First of all, I’m going to pour some out for the 49ers and their loss yesterday. While I am not an avid football fan (I often pronounce it “foosball” like Kathy Bates in The Waterboy just to annoy people), one of my earliest, happiest childhood memories is of being at a game with my dad, Uncle Jimmy and cousins when it was so cold that my dad ended up zipping me into his jacket to keep both of us warm. Also, the Niners have sucked for ages and were not favored to win and I love a good underdog story so yeah. Bummer. But I’m not, like, crying into my coffee or anything. Glad we cleared that up.
*Claps hands together purposefully*
Moving on!
- Mad Men season 4 is finally available OnDemand and do you know what this means? A renewed desire for a bar cart at my desk AND we will be all caught up in time for season 5 to premiere in March. The excitement in our home is palpable. Might be a sign that we need to pursue some new interests.
- A much-needed downpour hit this area over the weekend, resulting in ridiculous “puddles” around our office. Parts of the parking lot and the area in front of one of our doors are impossible to walk through without rendering yourself ankle-deep in water. As a result, I am wearing very comfortable clogs, which keep me feet warm and dry, but make me look like Liz Lemon in her bicurious shoes. CKD: Bringing the Sexy Since Never.
- I managed to pop a rib out of place last week, which meant my first visit to a chiropractor. I was nervous, to put it mildly. I feared MORE pain (if that was possible) and that I would need to take off my pants. Both issues were equally concerning to me, and I was assured by many that it would likely not hurt, and I could keep my pants on. Not so reassuring? The chiropractor agreeing with me that I am a mess. My upper back is tense?

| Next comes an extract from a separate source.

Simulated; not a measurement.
{"reaction": "Rh(CH2CHCH2)3 + Al(C2H5)3 → Rh(CH2CHCH2)2(C2H5) + Al(CH2CHCH2)(C2H5)2", "what": "Exchange of ligands in the gas: CH2CHCH2 on Rh changes places with C2H5 on the Al of Al(C2H5)3.", "abbreviations": {"CH2CHCH2": "allyl"}, "about": "One reaction of two uncharged molecules in the gas. The first is a precursor for atomic layer or chemical vapour deposition, a fragment of one or the product of its earlier exchanges, and the other a co-reactant, etchant, by-product or radical that it may meet. Such reactions run where doses overlap, and are only analogues of those on a surface. The reaction was listed by rule, so the same pair may react faster in another way, and its molecules may never have been made. Each is taken as a monomer, though some, such as BH3 and many of Al's, dimerise. Formulas show which atoms are joined, and no multiple bonds.", "method": {"program": "PySCF 2.15.1, in Gaussian basis sets with density fitting. Elements beyond Kr have scalar-relativistic core potentials, and lighter ones no relativity.", "search": "The learned potential OrbMol-v2 searched each molecule's shapes, conformers and spins. It sought the path from random guesses with the bonds half made, and by drawing the free molecules together, and followed each saddle down on both sides. Isomers of one complex are taken to interconvert freely.", "structures": "The lowest few forms of each molecule and the lowest path's saddles were relaxed in ωB97X-D3(BJ), in def2-TZVP with def2-SVP on C and H. So were that path's intermediates, and the reactants' complex and the deepest one where the potential binds them by over 34 kJ/mol, in one whole spin. That functional also gave the harmonic vibrations (by finite differences), the dipoles, the Hirshfeld charges and the Mayer bond orders.", "energies": "Single points on those structures in def2-TZVPD, with no counterpoise correction. ωB97M-V is the main method, and each molecule has the spin that is lowest in it. Open shells are unrestricted, and so is a singlet saddle or d complex where ωB97X-D3(BJ) finds that lower. Those states were tested for stability only in that functional, from which the others start. r²SCAN has no exact exchange, and usually puts barriers too low. Spin–orbit coupling is left out, but for the levels of free O, OH and halogen atoms, which are from separate first-order PBE0 runs in our DFT code.", "thermal_terms": "Ideal gases at 1 bar, of rigid rotors with unscaled harmonic vibrations, each in one conformer. The entropy of modes under about 100 cm⁻¹ is damped by Grimme's formula. All the methods share these terms."}, "known_errors": ["Against measurements on small molecules, ωB97M-V missed three of our five marks. Its reaction enthalpies are off by 7 kJ/mol on average (8%) in 27 cases with no transition metal, which passed, and by 20 (24%) in 14 with one, which missed. Its 16 rates of abstraction are off threefold on average, which passed. Its 12 other rates are off twentyfold, and their changes between like cases by 106%, which missed. The worst are its only two of transition metals: Ti(NMe2)4 with NH3 is ten million times too slow, for no known reason, and Fe(CO)4 with H2, which changes spin, 20,000 times too fast. Its 20 activation energies are off by 7 kJ/mol (42%), which missed. In that order CCSD(T), which lacks that Ti case, is off by 6%, 16%, elevenfold, eightfold and 21%. Four more cases have no calculated rate. Nearly all the rates are of silanes and germanes, and none is of Mo, W, Ru, Rh or Ir, nor of an exchange between centres, a silylation, an addition to an oxo or a transfer of O.", "In 47 random cases with a rate, most of them small, a separate search from other random starts gave one over ten times higher in 1 (2%), by 300,000 times, and over ten times lower in 2."], "molecules": {"Rh(CH2CHCH2)3": {"spin": "singlet", "reacting_bonds": ["Rh–C 2.13 Å, order 1.77"], "charges_e": ["Rh +0.39"], "dipole_D": 0.42, "symmetry_number": 1}, "Al(C2H5)3": {"spin": "singlet", "reacting_bonds": ["Al–C 1.96 Å, order 1.03"], "charges_e": ["Al +0.57"], "dipole_D": 0.0, "symmetry_number": 3}, "Rh(CH2CHCH2)2(C2H5)": {"spin": "singlet", "reacting_bonds": ["Rh–C 2.03 Å, order 0.96"], "charges_e": ["Rh +0.37"], "dipole_D": 0.19, "symmetry_number": 1}, "Al(CH2CHCH2)(C2H5)2": {"spin": "singlet", "reacting_bonds": ["Al–C 2.00 Å, order 1.52"], "charges_e": ["Al +0.48"], "dipole_D": 0.6, "symmetry_number": 1}}, "reaction_enthalpy_at_298_K_kJ_mol": {"ωB97M-V": 43.9, "PW6B95-D3(BJ)": 34.9, "PBE0-D3(BJ)": 37.8, "r²SCAN-D4": 31.6, "range": "12.3 kJ/mol, 33% of their mean size", "signs": "agree"}, "of_which_zero_point_kJ_mol": -0.7, "reaction_entropy_at_298_K_J_mol_K": 3.0, "ωB97M-V_reaction_free_energy_at_1_bar_kJ_mol": {"100 °C": 42.4, "200 °C": 41.4, "300 °C": 40.4, "400 °C": 39.3}, "paths": [{"whole_spin": "singlet", "tries": 372, "path": "The lowest found, which DFT didn't confirm whole, so it has no rate. A lower one may exist.", "stages": [{"saddle_between": "the reactants' complex and an intermediate with both the old and the new bonds, by descents on the potential, whose saddle is like this one", "imaginary_mode_cm-1": "469i", "enthalpy_over_the_free_reactants_at_298_K_kJ_mol": {"ωB97M-V": 19.6, "PW6B95-D3(BJ)": 10.8, "PBE0-D3(BJ)": 9.6, "r²SCAN-D4": 6.5, "range": "13.1 kJ/mol, 113% of their mean size", "signs": "agree"}, "of_which_zero_point_kJ_mol": 2.0, "entropy_at_298_K_J_mol_K": -207.3, "parting": ["Rh–C 2.31 Å, order 0.64", "Al–C 2.08 Å, order 0.67"], "forming": ["Rh–C 2.31 Å, order 0.47", "Al–C 2.10 Å, order 0.84"], "charge_on_the_first_reactants_atoms_e": 0.17, "structure_Å": "Rh 0.00 0.00 0.00; C -0.54 -1.97 0.68; H 0.13 -2.51 1.36; H -1.58 -1.92 1.01; C -0.24 -2.01 -0.71; H 0.70 -2.46 -1.05; C -0.95 -1.18 -1.60; H -2.02 -1.01 -1.46; H -0.58 -1.06 -2.62; C 2.09 -0.43 0.04; H 2.20 -1.42 0.48; H 2.69 -0.25 -0.85; C 1.82 0.67 0.91; H 2.12 1.68 0.62; C 0.90 0.51 1.96; H 0.56 1.40 2.50; H 0.84 -0.43 2.51; C -2.34 3.02 -0.29; H -2.55 4.01 0.13; H -3.12 2.67 -0.99; C -1.95 2.06 0.69; H -1.42 2.47 1.56; C -2.11 0.68 0.67; H -2.05 0.18 1.65; H -2.84 0.26 -0.03; Al -0.74 3.61 -1.52; C 0.18 1.75 -1.49; H -0.77 1.36 -1.85; H 0.29 2.06 -0.45; C 1.39 1.68 -2.41; H 1.31 2.37 -3.27; H 1.55 0.67 -2.82; H 2.31 1.96 -1.87; C 0.37 4.96 -0.58; H -0.08 5.96 -0.71; H 1.35 5.01 -1.10; C 0.59 4.69 0.91; H -0.36 4.72 1.48; H 1.27 5.41 1.40; H 1.02 3.69 1.09; C -1.41 4.00 -3.33; H -0.61 4.45 -3.94; H -2.19 4.78 -3.26; C -1.98 2.77 -4.06; H -2.77 2.28 -3.48; H -2.41 3.00 -5.05; H -1.20 2.00 -4.23"}, {"no_saddle_in_DFT": "The potential has one between an intermediate with both the old and the new bonds and the products' complex. DFT converged no saddle from it.", "electronic_energy_of_the_potentials_saddle_over_the_free_reactants_kJ_mol": {"ωB97M-V": 29.9, "PW6B95-D3(BJ)": 20.0, "PBE0-D3(BJ)": 29.7, "r²SCAN-D4": 33.2, "range": "13.2 kJ/mol, 47% of their mean size", "signs": "agree"}}], "lowest_complexes_found": [{"what": "the reactants' complex", "enthalpy_over_the_free_reactants_at_298_K_kJ_mol": {"ωB97M-V": -36.7, "PW6B95-D3(BJ)": -43.9, "PBE0-D3(BJ)": -29.8, "r²SCAN-D4": -23.5, "range": "20.4 kJ/mol, 61% of their mean size", "signs": "agree"}, "entropy_at_298_K_J_mol_K": -209.6, "parting": ["Rh–C 2.14 Å, order 1.80", "Al–C 2.00 Å, order 1.10"], "forming": ["Rh–C 3.98 Å, order 0.00", "Al–C 2.82 Å, order 0.12"], "charge_on_the_first_reactants_atoms_e": 0.31}, {"what": "an intermediate with both the old and the new bonds", "enthalpy_over_the_free_reactants_at_298_K_kJ_mol": {"ωB97M-V": -6.6, "PW6B95-D3(BJ)": -16.3, "PBE0-D3(BJ)": -9.3, "r²SCAN-D4": -7.1, "range": "9.7 kJ/mol, 99% of their mean size", "signs": "agree"}, "entropy_at_298_K_J_mol_K": -221.0, "parting": ["Rh–C 2.13 Å, order 1.58", "Al–C 2.17 Å, order 0.50"], "forming": ["Rh–C 2.25 Å, order 0.54", "Al–C 2.22 Å, order 0.47"], "other_bonds_between_the_two": ["Rh–Al 2.49 Å, order 0.33", "H–Al 2.17 Å, order 0.12"], "charge_on_the_first_reactants_atoms_e": 0.15}]}], "doubts": ["Some of these results are doubtful; see the notes after them."], "notes_on_the_results": {"doubts": ["On the potential the singlet saddle's descent towards the reactants stops in a strained form, about 36 kJ/mol over them. The way between the two wasn't sought, so the barrier may be higher."]}, "run_times": ["search over shapes, conformers and spins, with the learned potential OrbMol-v2 (25 atoms): 241 s on 16 vCPUs (AMD EPYC).", "ωB97X-D3(BJ) relaxations and vibrations, and single points in four functionals, in PySCF, 4 runs (22 to 25 atoms): 856 to 2,822 s each on 8 vCPUs (AMD EPYC).", "search over shapes, conformers and spins, with the learned potential OrbMol-v2, 3 runs (22 to 24 atoms): 91 to 106 s each on 4 vCPUs (AMD EPYC, Intel Xeon).", "search for a reaction's path, with the learned potential OrbMol-v2 (47 atoms): 3,969 s on 16 vCPUs (AMD EPYC).", "ωB97X-D3(BJ) saddle search and vibrations, and single points in four functionals, in PySCF, 2 runs (47 atoms): 10,117 to 10,559 s each on 32 vCPUs (AMD EPYC).", "ωB97X-D3(BJ) relaxation of a complex, its vibrations, and single points in four functionals, in PySCF, 2 runs (47 atoms): 10,728 to 13,810 s each on 32 vCPUs (AMD EPYC, Intel Xeon).", "search for a reaction's path, with the learned potential OrbMol-v2 (47 atoms): 9,969 s on 32 vCPUs (AMD EPYC)."]}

You mean the area where I hold all tension and that aches when I am stressed or sick? YOU DON’T SAY. The fortunate news is that she feels like she can help and I’m not a lost cause.
- Speaking of doctor’s appointments, does anyone else prepare for those like it’s a third date or something? Leg-shaving, careful undergarment consideration, maybe some perfume? Just me? OK then.
- Issue of Utmost Importance That Requires Your Input, Ideas, and/or Coming Over Here and Just Doing Shit for Me Already: I want to snazz up my workspace at the office. My first step? Framing a picture of Ed and me at Alcatraz and putting it on my desk. (Yes, after more than a year of marriage and almost an entire year at this job, I have a photo of my husband on my desk. Wife of the Year, kids!) My dear Lili gave me a beautiful desk calendar that adds a lot of color and style, and I started rifling through things in our house that could be used to hold supplies. I came up with a small white milk glass pitcher to hold pens, pencils, scissors and the like, and a short square pink vase to hold post-its and pads. And…that’s it. I’m not especially interested in everything matching perfectly, and am aiming for a bright, feminine, classy look. I took to Pinterest for inspiration and came up with some ideas (a small pillow for lumbar support AND to brighten up my ugly burgundy chair is on the list), but I’m curious as to how you make the place where you spend a good chunk of your waking hours prettier, more personal, and/or less “institutional” looking. But of course, space is at somewhat of a premium (I have a giant-ass monitor and the world’s fugliest printer in addition to a small scanner and an electric typewriter that is bigger than a first-grader covering much of the surface area) and I don’t want things to seem cluttered. I’m sure this would be much easier if I had some photos of my desk to show you as a “before” or “work in progress” but I have yet to figure out how to take photos of my workspace without someone walking up and asking what the hell am I doing.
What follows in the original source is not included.